Additionally, there also may be situations in which a contract impacts the types of workplace gun policies that an employer may enact. One example would be a situation in which the employer is a tenant rather than a location owner; in such a case (a) the lease agreement may prohibit guns on the leased premises or (b) the landlord may state that he or she is going to carry a gun when in the tenant’s premises regardless of any rules that the tenant may have adopted.
Within the scope of permission, what does the employer want to do?
For some employers, the answer will be clear: adopt policies that, to the fullest extent permitted by the law, ban guns in the workplace. Depending on the applicable state laws (and there are none in Oregon or Washington) that may mean adopting a policy that bans all guns from all areas of the workplace (including no concealed carry and no guns in cars in the parking lot).
For other employers, even those with permission to fully ban guns from the workplace, a different answer will be clear: either to (a) adopt a nuanced rule that makes some allowances and that sets some prohibitions related to guns, or (b) to set no prohibition on guns in the workplace. (An employer making either decision may still provide training related to gun violence in the workplace.)
When an employer decides to adopt a nuanced policy (somewhere between having no policy and prohibiting guns everywhere in the workplace), there are a number of factors that an employer ought to consider. In other words, when deciding how to exercise its policy discretion, an employer should fully consider its objectives and the implications that any particular decision might have.
For example, when thinking about a voluntary parking lot policy, a number of factors would appear to be relevant and worthy of consideration.These factors may include:
– The location of the parking lot in relation to the workplace (e.g., would it be unduly easy for someone in the workplace to return to his/her car, retrieve a gun, and bring it into the workplace),
– The feasibility and advisability of monitoring in the parking lot (such as through security personnel or by camera),
– The advisability of requiring an employee to notify the employer that s/he has a gun in a car in the parking lot (e.g., in case a car is stolen it would be possible to also report the theft of a gun), and/or
– Considerations related to employee safety in their commutes or to employee off-duty recreational activities (e.g., hunting).
For another example, an employer that has non-employee traffic in the workplace (such as clients or members of the public) will need to consider (a) what, if any rule, it wants to adopt for non-employees (the same as for employees or different), (b) how it intends to inform non-employees of any rule adopted, and (c) how if at all the employer intends to enforce this rule.
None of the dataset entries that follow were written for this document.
Calculated properties

r²SCAN-D4/SMD//B3LYP-D4 run on Zr–O bond cleavage in ZrF3-OZr(OH)3 (a cluster model of ZrO2) by H3PO4 in aqueous solution, 3 further explicit waters, etchant at 1 mol/L, a path on which the metal first binds the new group (remark: this method missed its lab check; includes the metal's uptake of water; the metal may hold too few waters; forms with a further bridge, which can be much lower, were left out) finished: Gibbs energy of the reactant complex relative to the separated reactants (25 °C) = -94.1 kJ/mol, Gibbs energy of the first transition state relative to the separated reactants (Zr-O forms, 25 °C) = -76.1 kJ/mol, Gibbs energy of the first intermediate relative to the separated reactants (with the bond whole and a new group other than water on the metal, 25 °C) = -130.4 kJ/mol, Gibbs energy of the second transition state relative to the separated reactants (2 H transfers, 25 °C) = -97.8 kJ/mol, Gibbs energy of the second intermediate relative to the separated reactants (with the bond whole and a new group other than water on the metal, 25 °C) = -128.9 kJ/mol, Gibbs energy of the third transition state relative to the separated reactants (Zr-O forms, 25 °C) = -97.9 kJ/mol
PBE0-D3(BJ)/SMD//B3LYP-D4 run on reaction in water of the HF2⁻ anion with the silicon nitride model compound Si(OH)3-NHSiF3 to break the Si–N bond, 3 further explicit waters, etchant at 1 mol/L, associative path (remark: this method missed its lab check) finished: Gibbs energy of the reactant complex relative to the separated reactants (25 °C) = 1.0 kJ/mol, Gibbs energy of the first transition state relative to the separated reactants (Si-F forms and H transfer, 25 °C) = 75.2 kJ/mol, Gibbs energy of the first intermediate relative to the separated reactants (adduct, 25 °C) = 16.4 kJ/mol, Gibbs energy of the second transition state relative to the separated reactants (2 H transfers, 25 °C) = 27.3 kJ/mol, Gibbs energy of the second intermediate relative to the separated reactants (adduct, 25 °C) = 16.6 kJ/mol, Gibbs energy of the third transition state relative to the separated reactants (2 H transfers, 25 °C) = 44.7 kJ/mol
PBE0-D3(BJ)/SMD//B3LYP-D4 run on Si-Si cleavage by HF2⁻(aq) in SiGe modeled as the SiH(GeH3)(SiH3)-SiH3 cluster, 3 further explicit waters, etchant at 1 mol/L, associative path (remark: this method missed its lab check) finished: Gibbs energy of the reactant complex relative to the separated reactants (25 °C) = 32.2 kJ/mol, Gibbs energy of the first transition state relative to the separated reactants (Si-F forms, 25 °C) = 67.9 kJ/mol, Gibbs energy of the intermediate relative to the separated reactants (adduct, 25 °C) = 62.3 kJ/mol, Gibbs energy of the second transition state relative to the separated reactants (Si-Si breaks and 2 H transfers, 25 °C) = 130.4 kJ/mol, Gibbs energy of the product complex relative to the separated reactants (25 °C) = -13.9 kJ/mol
LC-ωPBE-D3(BJ)/SMD//B3LYP-D4 run on the aqueous cleavage of the Sc-O bond of Sc(OH)F(H2O)-OSc(OH)2(H2O) (a cluster model of Sc2O3) by water, 3 further explicit waters, in pure water, hydrolysis (remark: this method missed its lab check; includes the metal's uptake of water; the metal may hold too few waters; forms with a further bridge, which can be much lower, were left out) finished: Gibbs energy of the reactant complex relative to the separated reactants (25 °C) = -46.8 kJ/mol, Gibbs energy of the transition state relative to the separated reactants (Sc-O breaks, 25 °C) = -4.2 kJ/mol, Gibbs energy of the product complex relative to the separated reactants (25 °C) = -29.8 kJ/mol
r²SCAN-D4/SMD//B3LYP-D4 run on Si-H cleavage by H2O(l) in SiH(SiH3)2-H (cluster model for Si), 1 further explicit water, in pure water, direct path with no adduct (remark: this method missed its lab check) finished: Gibbs energy of the reactant complex relative to the separated reactants (25 °C) = 19.4 kJ/mol, Gibbs energy of the transition state relative to the separated reactants (Si-O forms, Si-H breaks and 2 H transfers, 25 °C) = 143.3 kJ/mol, Gibbs energy of the product complex relative to the separated reactants (25 °C) = -28.0 kJ/mol
r²SCAN-D4/SMD//B3LYP-D4 run on aqueous-phase Si–Cl bond breaking by F⁻ attack on a Si(SiH3)3–Cl cluster representing silicon after halogen etching, 2 further explicit waters, etchant at 1 mol/L, associative path (remark: this method missed its lab check) finished: Gibbs energy of the reactant complex relative to the separated reactants (25 °C) = 27.7 kJ/mol, Gibbs energy of the intermediate relative to the separated reactants (adduct, 25 °C) = -31.7 kJ/mol, Gibbs energy of the product complex relative to the separated reactants (25 °C) = -43.5 kJ/mol
ωB97M-V/SMD//B3LYP-D4 run on Si–O bond cleavage in Si(OSiH3)3-OH (a cluster model of SiO2) by NH3 in aqueous solution, 3 further explicit waters, etchant at 1 mol/L, associative path (remark: this method missed its lab check) finished: Gibbs energy of the reactant complex relative to the separated reactants (25 °C) = 14.8 kJ/mol, Gibbs energy of the first transition state relative to the separated reactants (Si-N forms, 25 °C) = 54.4 kJ/mol, Gibbs energy of the first intermediate relative to the separated reactants (adduct, 25 °C) = 44.8 kJ/mol, Gibbs energy of the second transition state relative to the separated reactants (Si-O forms, 25 °C) = 80.6 kJ/mol, Gibbs energy of the second intermediate relative to the separated reactants (adduct, 25 °C) = 76.3 kJ/mol, Gibbs energy of the third transition state relative to the separated reactants (3 H transfers, 25 °C) = 102.5 kJ/mol
ωB97M-V/C-PCM//B3LYP-D4 run on Si-N hydrolysis in Si(OH)3-NH2 (SiN cluster model, aqueous, ethylenediamine-assisted), 3 further explicit waters, etchant at 1 mol/L, associative path (remark: this method missed its lab check) finished: Gibbs energy of the reactant complex relative to the separated reactants (25 °C) = 12.1 kJ/mol, Gibbs energy of the first transition state relative to the separated reactants (Si-O forms and H transfer, 25 °C) = 42.3 kJ/mol, Gibbs energy of the first intermediate relative to the separated reactants (adduct, 25 °C) = 19.8 kJ/mol, Gibbs energy of the second intermediate relative to the separated reactants (adduct, 25 °C) = -8.0 kJ/mol, Gibbs energy of the third transition state relative to the separated reactants (Si-N breaks, 25 °C) = 6.4 kJ/mol, Gibbs energy of the product complex relative to the separated reactants (25 °C) = -36.4 kJ/mol
DLPNO-CCSD(T)/CBS//B3LYP-D4 plus ωB97M-V/SMD solvation run on aqueous cleavage of the Al-O bond of Al(OH)2(H2O)-OSi(OH)3 (a cluster model of a silicate of Al) by water, 3 further explicit waters, in pure water, hydrolysis (remark: this method missed its lab check; includes the metal's uptake of water; the metal may hold too few waters; forms with a further bridge, which can be much lower, were left out) finished: Gibbs energy of the reactant complex relative to the separated reactants (25 °C) = -8.7 kJ/mol, Gibbs energy of the transition state relative to the separated reactants (Al-O breaks, 25 °C) = 35.2 kJ/mol, Gibbs energy of the product complex relative to the separated reactants (25 °C) = 16.5 kJ/mol
LC-ωPBE-D3(BJ)/SMD//B3LYP-D4 run on Ga–As bond cleavage in Ga(OH)2(H2O)-AsH2 (a cluster model of GaAs) by H3PO4 in aqueous solution, no further explicit waters, etchant at 1 mol/L, a path on which the metal first binds the new group (remark: this method missed its lab check; includes the metal's uptake of water; the metal may hold too few waters) finished: Gibbs energy of the reactant complex relative to the separated reactants (25 °C) = -32.7 kJ/mol, Gibbs energy of the first transition state relative to the separated reactants (Ga-O forms, 25 °C) = 1.4 kJ/mol, Gibbs energy of the first intermediate relative to the separated reactants (with the bond whole and a new group other than water on the metal, 25 °C) = -50.9 kJ/mol, Gibbs energy of the second transition state relative to the separated reactants (3 H transfers, 25 °C) = 6.5 kJ/mol, Gibbs energy of the second intermediate relative to the separated reactants (with the bond whole and a new group other than water on the metal, 25 °C) = -39.9 kJ/mol, Gibbs energy of the product complex relative to the separated reactants (25 °C) = -26.4 kJ/mol
LC-ωPBE-D3(BJ)/SMD//B3LYP-D4 run on aqueous cleavage of the Si-O bond of Si(OH)3-OAl(OH)3⁻ (a cluster model of a silicate of Al) by acid hydrolysis with H3O⁺, 3 further explicit waters, etchant at 1 mol/L, associative path (remark: this method missed its lab check; includes the metal's uptake of water; the metal may hold too few waters; forms with a further bridge, which can be much lower, were left out) finished: Gibbs energy of the reactant complex relative to the separated reactants (25 °C) = -19.3 kJ/mol, Gibbs energy of the first intermediate relative to the separated reactants (adduct, 25 °C) = 51.0 kJ/mol, Gibbs energy of the second transition state relative to the separated reactants (2 H transfers, 25 °C) = 62.6 kJ/mol, Gibbs energy of the second intermediate relative to the separated reactants (adduct, 25 °C) = 52.1 kJ/mol, Gibbs energy of the product complex relative to the separated reactants (25 °C) = 8.7 kJ/mol
ωB97M-V/SMD//B3LYP-D4 run on aqueous reaction of water with the SiO2 model cluster SiF3-OSiH3 that breaks the Si–O bond, 3 further explicit waters, in pure water, associative path (remark: this method missed its lab check) finished: Gibbs energy of the reactant complex relative to the separated reactants (25 °C) = 20.3 kJ/mol, Gibbs energy of the first transition state relative to the separated reactants (Si-O forms, 25 °C) = 27.6 kJ/mol, Gibbs energy of the first intermediate relative to the separated reactants (adduct, 25 °C) = 10.8 kJ/mol, Gibbs energy of the second intermediate relative to the separated reactants (adduct, 25 °C) = 6.4 kJ/mol, Gibbs energy of the third transition state relative to the separated reactants (Si-O breaks and H transfer, 25 °C) = 28.0 kJ/mol, Gibbs energy of the product complex relative to the separated reactants (25 °C) = 17.4 kJ/mol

– Where it has security personnel, the employer must decide whether it will be armed security or unarmed security.
– What training is needed regarding any policy adopted and, more generally, regarding workplace gun violence?
Employers need to invest in training. Whether an employer has a flat ban on guns in the workplace, or whether it has a nuanced policy that allows guns in specific situations, training is invaluable.
In addition to communicating its policy to employees (whatever the policy may be), an employer should consider training on that policy. An employer may also want to provide training on related topics, such as how to recognize potential gun issues and how to respond to a gun situation in the workplace (e.g., where and when to report situations and where to escape if necessary in an emergent situation).
The Bullard Edge encourages employers to carefully consider their policies. It could be a critical part of workplace safety.